In her early presidency, Park, 65, looked an unassailable icon among conservative voters as she reminded them of her father Park Chung-hee, an assassinated military strongman who was worshipped by right-leaning voters as a leader who sped up industrialization.

Park was born in 1952 as the first child of Park Chung-hee. In 1963, the 11-year-old Park moved into Chong Wa Dae with her father. She served as the "first lady" for five years after her mother was killed in a 1974 assassination attempt on elder Park. She was forced to leave the presidential office after her father was assassinated in 1979.

In 1997, Park returned to politics, joining the Grand National Party (GNP), predecessor of the ruling Liberty Korea Party, and was elected a lawmaker a year later. She acted as deputy chief and chief of the GNP.

Following the aborted attempt in 2007 to become the GNP's presidential candidate, she was picked as the party's candidate for the 2012 presidential election with a landslide victory in primary.

On her campaign trail, she built an image of a candidate free from nepotism and corruption scandals surrounding the first families, saying she has no family member left to care about as she is unmarried and has no children.

The image has been broken apart since the corruption scandal embroiling Park and her longtime confidante Choi Soon-sil emerged in October last year.

Anger and disappointment was vented on Park as she allowed Choi, a private citizen having no public position, to meddle in state affairs from the shadow and influence the appointment of government officials for personal gains.

Lee Jae-yong, an heir apparent of Samsung Group, the country's largest family-controlled conglomerate, has been taken into custody for his alleged involvement in bribery, becoming the first chief in Samsung's 79-year history to be detained. It was reminiscent of the deep-rooted collusive links between politicians and businessmen.

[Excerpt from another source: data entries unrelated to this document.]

Calculated properties

Q: What does transition-state theory on r2SCAN+rVV10 give for the etch step (*O)2SiF2 + SF4(g) → (*O)SiF3 + *OSF3 (SF4 breaking the Si-O back bond; once the site has reacted with 1 HF) on OH-terminated SiO₂(101) (α-cristobalite, single silanols, 4.9 OH nm⁻²) (1.63 nm² slab model) (remark: this method missed its lab check on barriers)?
A: The log10 of the rate of crossing the barrier in s⁻¹ (from the gas at 1 Torr, per free site, 25 °C) is -11.1, the log10 of the rate of crossing the barrier in s⁻¹ (from the gas at 1 Torr, per free site, 250 °C) is -6.5, the log10 of the rate of crossing the barrier in s⁻¹ (from the gas at 1 Torr, per free site, 600 °C) is -3.8, the log10 of the rate constant of crossing the barrier in s⁻¹ (from the adsorbed state, 25 °C) is -8.0, the log10 of the rate constant of crossing the barrier in s⁻¹ (from the adsorbed state, 250 °C) is 0.1 and the log10 of the rate constant of crossing the barrier in s⁻¹ (from the adsorbed state, 600 °C) is 4.4.

Q: What does transition-state theory on HSE06-D3(BJ)//r2SCAN+rVV10 give for the reaction SiH4(g) + Cl* → H* + SiH3Cl(g) (exchange with a surface group; the two bonds swap partners) at a surface Si atom on Cl-covered Si(001)-2×1, strained by +3.0% in its plane (lateral cell area of 2.51 nm²) (remark: not checked against measurements)?
A: The log10 of the rate of crossing the barrier in s⁻¹ (from the gas at 1 Torr, per free site, 400 °C) is -7.0, the log10 of the rate of crossing the barrier in s⁻¹ (from the gas at 1 Torr, per free site, 600 °C) is -4.6, the log10 of the rate of crossing the barrier in s⁻¹ (from the gas at 1 Torr, per free site, 800 °C) is -3.1 and the log10 of the rate of crossing the barrier in s⁻¹ (from the gas at 1 Torr, per free site, 1000 °C) is -2.0.

Q: What does transition-state theory on HSE06-D3(BJ)//r2SCAN+rVV10 give for the reaction SnH4(g) + H* → SnH3* + H2(g) (exchange with a surface group; the two bonds swap partners) at a surface Ge atom next to Ge on H-covered Si(001)-2×1 (2.36 nm² cell) (remark: not checked against measurements)?
A: The log10 of the rate of crossing the barrier in s⁻¹ (from the gas at 1 Torr, per free site, 400 °C) is -8.4, the log10 of the rate of crossing the barrier in s⁻¹ (from the gas at 1 Torr, per free site, 600 °C) is -5.7, the log10 of the rate of crossing the barrier in s⁻¹ (from the gas at 1 Torr, per free site, 800 °C) is -4.0, the log10 of the rate of crossing the barrier in s⁻¹ (from the gas at 1 Torr, per free site, 1000 °C) is -2.8, the log10 of the rate constant of crossing the barrier in s⁻¹ (from the adsorbed state, 400 °C) is -1.2 and the log10 of the rate constant of crossing the barrier in s⁻¹ (from the adsorbed state, 600 °C) is 1.9.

Computed values

- Nb2V3Ni in R-3m: HSE06 density of states within about 0.2 eV of the Fermi energy 0.822 states/eV per atom
- HfTaAl4 in F-43m, on the lattice of HfZrAl4: LDA density of states within about 0.2 eV of the Fermi energy 0.471 states/eV per atom
- NbRh in P4/mmm: MS2 density of states within about 0.2 eV of the Fermi energy 0.812 states/eV per atom, mean carrier speed at the Fermi energy 6.218 10⁵ m/s
- D019 Fe3Sn in P63/mmc: AM05 density of states within about 0.2 eV of the Fermi energy 0.656 states/eV per atom, spin polarisation of the electronic states near the Fermi level -9.73 %, maximum site-projected spin moment 2.364 Bohr magnetons; vs experiment: ordered moment 2.27 μB (single crystal, for Fe, 2 K, SQUID saturation magnetisation per Fe)
- LaYInAl in F-43m: MS2 density of states within about 0.2 eV of the Fermi energy 0.429 states/eV per atom, mean carrier speed at the Fermi energy 4.864 10⁵ m/s
- CuAg in Pmmn: HSE06 density of states within about 0.2 eV of the Fermi energy 0.237 states/eV per atom, mean carrier speed at the Fermi energy 14.47 10⁵ m/s
- Sc2Si3Ge in R-3m, constrained to the Sc2Al3Ge lattice: r2SCAN+SOC (remark: doubtful) density of states within about 0.2 eV of the Fermi energy 0.869 states/eV per atom
- SbAl2B2As5 in R3m: HLE17 density of states within about 0.2 eV of the Fermi energy 0.388 states/eV per atom
- Pb2ZrTaO6 in R3m: r2SCAN-L density of states within about 0.2 eV of the Fermi energy 0.446 states/eV per atom
- ZrNiZnAl in P-6m2: HSE06 density of states within about 0.2 eV of the Fermi energy 0.247 states/eV per atom
- Sr2CuSi in Amm2: vdW-DF3-opt1 density of states within about 0.2 eV of the Fermi energy 0.586 states/eV per atom, mean carrier speed at the Fermi energy 3.497 10⁵ m/s
- NbCd3 in Pm-3m: HSE06 density of states within about 0.2 eV of the Fermi energy 0.357 states/eV per atom, mean carrier speed at the Fermi energy 5.766 10⁵ m/s
- Au2As in Immm: HSE06 density of states within about 0.2 eV of the Fermi energy 0.270 states/eV per atom, mean carrier speed at the Fermi energy 9.768 10⁵ m/s
- ScCoNiB2 in I-4m2: WC density of states within about 0.2 eV of the Fermi energy 0.407 states/eV per atom
- HfCuGe in P63/mmc: LAK density of states within about 0.2 eV of the Fermi energy 0.323 states/eV per atom
- BaNiZn in P-6m2: HSEsol density of states within about 0.2 eV of the Fermi energy 0.437 states/eV per atom, mean carrier speed at the Fermi energy 4.723 10⁵ m/s
- Ni5Al in Cmmm: HSE12s (remark: doubtful: the cell isn't fully relaxed) density of states within about 0.2 eV of the Fermi energy 0.269 states/eV per atom, spin polarisation of the electronic states near the Fermi level -4.81 %, maximum site-projected spin moment 1.017 Bohr magnetons
- Sn3Si5 in R3m: PBEsol density of states within about 0.2 eV of the Fermi energy 0.032 states/eV per atom
- Rh5Pb3 in Cmmm: N12 density of states within about 0.2 eV of the Fermi energy 0.652 states/eV per atom
- LaIrGa5 in P4/mmm: GAM density of states within about 0.2 eV of the Fermi energy 0.354 states/eV per atom
- YZr2N3 in I4/mmm: MS0 density of states within about 0.2 eV of the Fermi energy 0.257 states/eV per atom
- Ir2CuTa in Fm-3m: r2SCAN+D3(BJ) density of states within about 0.2 eV of the Fermi energy 0.177 states/eV per atom, mean carrier speed at the Fermi energy 4.452 10⁵ m/s
- VCo2Zn in Fm-3m: r2SCAN density of states within about 0.2 eV of the Fermi energy 0.528 states/eV per atom, mean carrier speed at the Fermi energy 2.724 10⁵ m/s, spin polarisation of the electronic states near the Fermi level 60.45 %, maximum site-projected spin moment 0.897 Bohr magnetons
- CaAuLi in Imm2, 6 GPa: LDA density of states within about 0.2 eV of the Fermi energy 0.463 states/eV per atom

According to HISS, a two-dimensional (2D) nanosheet of SnHgSe₂ (tin mercury selenide) (two layers, turned 180°, Se over Sn) (remark: doubtful) has an E_vac − E_VBM of 4.4 eV.
At the r²SCAN level, YAsTe in Pnma shows an E_form of -1.3 eV atom⁻¹.
At the r²SCAN level, PbSiGe6C2 in Imm2 (1 + 1 superlattice) shows an average distance from Pb to its 4 nearest neighbors of 2.965 angstrom.
At the r²SCAN level, Ta₈MnFeP₂ (tantalum manganese iron phosphide) in P422 (1 + 1 superlattice) shows a density of states N(E) averaged over approximately EF ± 0.4 eV of 0.716 states/eV per atom, a spin polarization P close to the Fermi level of -3.88 % and a maximum local spin moment of 1.623 μB.
According to HSE06, Zn₂C (zinc carbide) in Fm3̄m has a volume of 12 Å³/atom.
At the PET-OMat-S (machine-learned potential) level, CoGe₂MoNiPd in P4mm (2 + 2 superlattice) shows an E_form of -0.2 eV atom⁻¹.
According to HSE06, GeNb₆Sb in P4̄m2 (2 + 2 superlattice) has a volume of 18 Å³/atom.
According to r²SCAN, ordered TiTa₀.₅Nb₀.₅ in P2₁/m (2 + 2 superlattice) has a theoretical density of 8.728 g/cm3, a mean nearest-neighbor separation of 2.796 angstrom, a lattice constant a of 8.904 angstrom, a length of lattice vector b of 3.357 angstrom, a lattice parameter c of 9.411 angstrom and a conventional-cell β of 90.10 °.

Prosecutors branded Park as a criminal accomplice to Choi for multiple charges, and her approval rating plunged to 5 percent in early November, the lowest for any South Korean leader.

People took to the streets to demand Park's impeachment and immediate resignation, with the Dec. 3 candlelight vigil drawing 2.32 million protesters across the country, the largest ever in history.

Fury exploded on the streets as dissatisfactions amassed with Park's stubborn push for policies without sufficient communications with the parliament and the general public.

Park reached a "final and irreversible" agreement with Japan on comfort women, a euphemism for Korean women who were forced or lured into sexual slavery for Japanese military brothels before and during World War . She pushed for the state-owned history textbook, stoking condemnation that she tries to beautify her father's military dictatorship.

Labor market reforms increased irregular workers, reducing regular employees. Youth unemployment skyrocketed, triggering a phenomenon in which disenchanted young people call their country a "hell". Household debts surged to a fresh new high as they were encouraged to purchase new homes with borrowed money.

Park was under harsh criticism for her bungling of rescue operations in the 2014 Sewol ferry disaster that claimed over 300 lives, mostly high school students on a school trip to the Jeju Island. In 2015, failures to deal with the Middle East Respiratory Syndrome (MERS) made South Korea the most MERS-contagious country outside Saudi Arabia.

With the repeated policy failures and miscommunications with the public, the motion to impeach Park was passed on Dec. 9 in the National Assembly. About three months later, the constitutional court ruled to permanently force her out from office.